Marking two years since the coalition government took office, Kaczyński said it had failed to deliver on its campaign pledges.
He accused the government of raising the value-added tax (VAT) on food, slowing investment and creating "an enormous crisis in public finances."
He also said it was "painfully failing" to fix problems in the national health service and criticised its foreign policy.
Kaczyński rejected the government's description of its first two years as "a time of progress."
“This supposed progress is best illustrated by the fact that the communist-era official Włodzimierz Czarzasty is now the Speaker of the lower house of parliament,” he told reporters.
Kaczyński’s Law and Justice party (PiS) unveiled banners to mark the government's two-year midpoint, with the next parliamentary elections set for 2027.
The banners accused the government of raising electricity prices, diverting funds from the health service and seeking to curb online freedoms through censorship.

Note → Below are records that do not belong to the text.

Calculated properties

With r2SCAN+rVV10, we obtain for N2H4 adsorbed on bare Rh(111) (coverage 1.01 per nm², intact) a total Bader charge summed over the adsorbate atoms, net of nuclear charge of 0.26 e and a ΔΦ of -1.55 eV.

First-principles data

Crystal, Space group, System, Method, Remark, Result, experimental value
AlGa5P3As3, "Pm, monoclinic", -, PBEsol, -, hole effective mass mh* harmonically averaged over directions 0.166 m0; isotropic shear modulus μ (Hill approximation) 46.88 GPa; Hill-averaged Young's modulus 117.0 GPa; νH 0.248; Vickers hardness (empirical model) 7.079 GPa; aggregate compressional wave velocity VP 5.583 km/s, -
MgSiN2 (magnesium silicon nitride), -, "(110) slab, ~10 Å thick, indexed on the ordered crystal's axes, outermost Mg replaced by Hg", PBE, -, E_vac − E_VBM 5.57 eV, -
SiGe5C2, "P-42m, tetragonal", "aluminum substitutional on germanium (AlGe) (next to 4 Ge), sublattice concentration 1/20", LDA, -, electronic density of states near the Fermi level (within about 0.4 eV) 0.165 states/eV per atom, -
GaIn3O6, "R3, rhombohedral", -, HSE06@PBE, -, computed band gap 2.92 eV, -
Tl3AsSe3 (thallium arsenic selenide), "R3m, rhombohedral", "neutral selenium-on-arsenic antisite (SeAs), periodic cell with 28 atoms", PBE, "doubtful: the moment doesn't fit the electron count, so bands are partly filled on this k-mesh", total spin moment per cell 0.750 μB; maximum local spin moment 0.115 μB, -
rock-salt lead(II) selenide, -, -, SevenNet-l3i5 (machine-learned potential), -, volume per atom 30.1 Å^3/atom, "volume 28.67 Å³/atom (298 K, diffraction)"
CrBr3 (chromium(III) bromide), -, freestanding sheet, PBE, -, E_vac − E_VBM 6.15 eV, -
AlN (aluminum nitride), "F-43m, cubic", -, PBE, -, volume per atom 10.7 Å^3/atom, AlN (P63mc): volume 10.43 Å³/atom (diffraction)
ZrHfSi2O8, "I-4m2, tetragonal", "neutral hafnium-on-silicon antisite (HfSi) (site 2 of 2), periodic cell with 36 atoms", HSE06@PBE, -, computed largest energy gap near the Fermi level 6.878 eV; computed gap between the highest occupied and lowest unoccupied levels 6.878 eV, -
NiZn, -, "(110) film, about 12 Å thick, with Ag for the outermost Zn", AM05, -, work function 4.67 eV, -
SnTiCdMgO6, "R3, rhombohedral", -, PBEsol, -, computed band gap 2.59 eV, -
ZrSiO4, F-43m, "(110) surface, 11.7 Å film", HSE06@PBE, -, E_vac − E_CBM 3.84 eV, -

r2SCAN meta-GGA predicts that ruthenium-99 Mössbauer spectra of Hf6RuIr5 (#10) has a Ru isomer shift relative to Ru metal of -0.17 mm/s, a Ru quadrupole interaction eQV_zz of 0.38 mm/s, an electric field gradient (EFG) Vzz at ruthenium nuclei of 4.92 ×10²¹ V/m² and an EFG asymmetry (Ru) of 0.42.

Compound; Space group; Case; Method; Remark; ΔE_sub [eV]
ordered W0.25Mo0.75SeTe; P3m1; substitutional Bi on the Te site (site 1 of 4), site fraction 1/16; optB88-vdW; doubtful: it includes the strain energy of another functional's geometry; 1.3
YScTa2O8; P2; substitutional W on the Ta site (site 1 of 2), site fraction 1/4; optB88-vdW; doubtful: it includes the strain energy of another functional's geometry; 3.7
YScInN3; Imm2; substitutional Al on the In site, site fraction 1/5; PET-OMat-S (machine-learned potential); -; -2.0
ZrTi2N3; C2/m; Bi substituting for Ti, 1 in 10; PBE; -; 7.7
First-principles data

Compound; Symmetry; Case; Method; Result
Cs2H6MnNa; #164; point defect Va_Cs[0], 30-site supercell; GGA-PBEsol; "net spin magnetic moment per cell 7 Bohr magnetons; maximum local spin moment 1.950 Bohr magnetons"
O1-NiO2; -; point defect Cu_Ni, 1-in-9 replacement; PBEsol+SOC; "net spin magnetic moment per cell 0.999 Bohr magnetons; maximum local spin moment 0.376 Bohr magnetons; largest orbital moment magnitude on any atom 0.026 Bohr magnetons"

Calculated properties

NbPd4Au (C2/m, No. 12) | r²SCAN | ΔE_f: -0.27 eV/atom
KV(CO3)(PO4) (P21, No. 4) | r²SCAN+U | ΔE_f: -2.24 eV/atom
V12MoRu3 (P4/mmm, No. 123) | r²SCAN | ΔE_f: -0.28 eV/atom
RbNa(SH)2 (I4/m, No. 87) | r²SCAN | ΔE_f: -0.85 eV/atom
C6H5N3O4 (P-1, No. 2) | r²SCAN+rVV10 | ΔE_f: -0.10 eV/atom
C16H12N4O2S (P-1, No. 2) | r²SCAN+rVV10 | ΔE_f: 0.06 eV/atom
ZnMoF5 (P21/c, No. 14) | r²SCAN+U | ΔE_f: -2.65 eV/atom
Li2PbSnCl6 (R3, No. 146) | r²SCAN+rVV10 | ΔE_f: -1.62 eV/atom
Ba3Mg9Zn2 (Immm, No. 71) | r²SCAN | ΔE_f: -0.03 eV/atom
La3Pd8Ag (R3m, No. 160) | r²SCAN | ΔE_f: -0.74 eV/atom
NiRuGa2 (P4/mmm) | r²SCAN | ΔE_f: -0.40 eV/atom
K2PbCl4F2 (C2/m, No. 12) | r²SCAN+rVV10 | ΔE_f: -1.93 eV/atom
C4H12CoN2O6S2 (P21/c, No. 14) | r²SCAN+rVV10 | ΔE_f: -0.62 eV/atom
NbRuPtZn (I-4m2, No. 119) | r²SCAN | ΔE_f: -0.51 eV/atom
Pt2BiTe (P-3m1) | r²SCAN+rVV10 | ΔE_f: -0.23 eV/atom
KMn2PdBr8 (P-1) | r²SCAN+U+rVV10 | ΔE_f: -1.00 eV/atom
K4InO3 (P-1, No. 2) | r²SCAN | ΔE_f: -1.39 eV/atom
Ba3Ca4Ag4 (Immm, No. 71) | r²SCAN | ΔE_f: -0.18 eV/atom
CaCrF5 (Immm) | r²SCAN+U | ΔE_f: -3.54 eV/atom
RbPuO3 (Pm-3m, No. 221) | r²SCAN+U | ΔE_f: -2.75 eV/atom
Au3Ge2 (Cmcm) | r²SCAN | ΔE_f: 0.13 eV/atom
BaSrMg2Si2 (P4mm, No. 99) | r²SCAN | ΔE_f: -0.47 eV/atom
LaIr6Ge4 (P-6m2) | r²SCAN | ΔE_f: -0.54 eV/atom
Ag2AuGeTe4 (I-42m, No. 121) | r²SCAN+rVV10 | ΔE_f: -0.02 eV/atom
Y6Zn5Ge (Cmmm, No. 65) | r²SCAN | ΔE_f: -0.47 eV/atom
C18H32Cl2CoN12O4 (P-1, No. 2) | r²SCAN+rVV10 | ΔE_f: -0.28 eV/atom
Rb3Tl4InI8 (R-3m, No. 166) | r²SCAN+rVV10 | ΔE_f: -1.04 eV/atom
Ca2RhCu3 (R-3m, No. 166) | r²SCAN | ΔE_f: -0.26 eV/atom
La2PdPt3Sn2 (P3m1, No. 156) | r²SCAN | ΔE_f: -0.98 eV/atom
VFeRu2 (P4/mmm) | r²SCAN | ΔE_f: -0.22 eV/atom
Y3Cr8Al28 (C2/m, No. 12) | r²SCAN | ΔE_f: -0.24 eV/atom
Mn3Pd12Cu (P4/mmm, No. 123) | r²SCAN | ΔE_f: -0.29 eV/atom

The move came a day after government spokesman Adam Szłapka unveiled billboards touting two years of achievements.
The billboards said the government was restoring train links, unblocking in vitro fertilisation and protecting Poland’s borders, among other accomplishments.
On December 13, 2023, Prime Minister Donald Tusk won a vote of confidence in parliament for his Cabinet, which was sworn in the next day by then-President Andrzej Duda.
The Civic Coalition campaigned on a list of "100 concrete policies for 100 days." Additional pledges were included in the coalition agreement signed on November 10, 2023, by the Civic Coalition, the centre-right Poland 2050 group, the agrarian Polish People's Party (PSL) and the New Left.
Key commitments included holding the previous Law and Justice government to account, restoring the rule of law, strengthening the justice system and depoliticising public media.